Remember that one of NS “selling” points, is to be able to implement specific services without the deepest knowledge of the underlying system (because else, someone would argue, that NS is not needed and everything can be manually configured by an experienced Linux admin).
So such a table would be a great asset.
Ah, then in that case I’m afraid I can’t help–though I’d still be surprised if there were any significant difference (in storage, memory, non-NS8 functionality, or administration) among Alma/Rocky/CentOS, as they’re all pretty much the same distro.
Indeed they are - my question about those three extends beyond NS8.
They seem more like “I want to make my own thing” than make actual difference.
Seeing that NS8 team actually suggests 3 RHEL based distros and a single Debian, I tend to think they actually want us to use an RHEL based solution. So one is “kind of” out already.
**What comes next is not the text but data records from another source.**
Computed values

compound & symmetry & case & method & remark & result \\
\hline
Bi3 Ge3 La1 S9 Se3 & Cc, monoclinic & - & HSE06 & - & theoretical band gap 2.4 eV \\
Rb$_2$Si$_2$O$_5$ (rubidium disilicate) & P2$_1$/c, monoclinic & - & r2SCAN & - & bulk modulus 42 GPa \\
MoO3 & Cc & - & a switching path (energies and Berry phases in r2SCAN+U) & - & ideal switching field 23.4 MV/cm \\
Nb1 Ra1 Se4 Ta1 & Pm, monoclinic & - & HSE06 & - & energy of formation -1.2 eV/atom \\
B1 Be2 Li1 O4 & Pmn2$_1$, orthorhombic & - & r2SCAN & - & net moment 0.0 μB/atom \\
Rb2CuTaTe4 & Fddd & - & r2SCAN+rVV10 & - & density 5.33 g/cm³; cohesive energy 3.76 eV/atom \\
K1 O12 Sr3 Ta4 & P$\bar{6}$m2, hexagonal & - & r2SCAN & - & transmittance of daylight through a film 10 nm thick 81 %; plasmonic quality −ε1/ε2 at 633 nm 0.00; reflectance at 633 nm 13 %; contrast of the reflectance between polarisations at 633 nm 19 points; mean ε2 of the transitions between bands from 800 to 2500 nm 4.5; mean absorption of a small sphere in water from 700 to 1350 nm 8.9 μm² per μm³ \\
beta-NaFeO2-type magnesium silicon nitride (110) & - & - & r2SCAN & - & surface energy 2.1 J/m2 \\
Al2 As1 Ge1 K1 & P6$_3$mc, hexagonal & - & r2SCAN+rVV10 & - & energy of formation -0.4 eV/atom \\
Ca6Ta7N14 & R-3 & - & r2SCAN & - & width of the clear window above the lowest plasmon 0.00 eV; width of the hyperbolic range of photon energy 0.28 eV; chroma C* 16; lightness L* 52; redness a* -6; yellowness b* -15 \\
Bi9 In1 Sb2 & P$\bar{3}$m1, trigonal & - & r2SCAN+rVV10 & - & bulk modulus 52 GPa \\
Nb2S & P4/nmm & - & rev-vdW-DF2 & - & theoretical band gap 0.0 eV \\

Surely you remember the CentOS 8 debacle, where RedHat without warning pissed away the trust they’d bought when they took over the CentOS project, and changed what had for many years been a stable, LTS server distro to a “rolling release” model. Lots of people saw a need for an EL-compatible LTS server distro, whence came both Alma and Rocky (Oracle Linux had already been around for a number of years)–so that’s arguably a reason to avoid CentOS. But among the three, AFAIK, preferences would be more based on philosophy than on any technical difference.
BUT my original 3 questions (and the point of the thread) remain.
(although I now know about #2 probably - seems every service migrated “disables” it from NS7 side)
And the main reason for virtualization is also the fact that you can easily make a full backup - and restore that after migration… (As a saftey measure!)…
It’s not a requirement. You need it only if you want to receive mails from the server from apps and you do not have the mail server installed and configured.
IMAP connector is still not available.
Wise choice: wait the rc for a production server
Except of IMAP connectors, the other things on your server should already work.
It will be attached to cluster until the migration ends.
can it be brought back to production?
Yes.
We do not still know if we are going to have an in-place upgrade.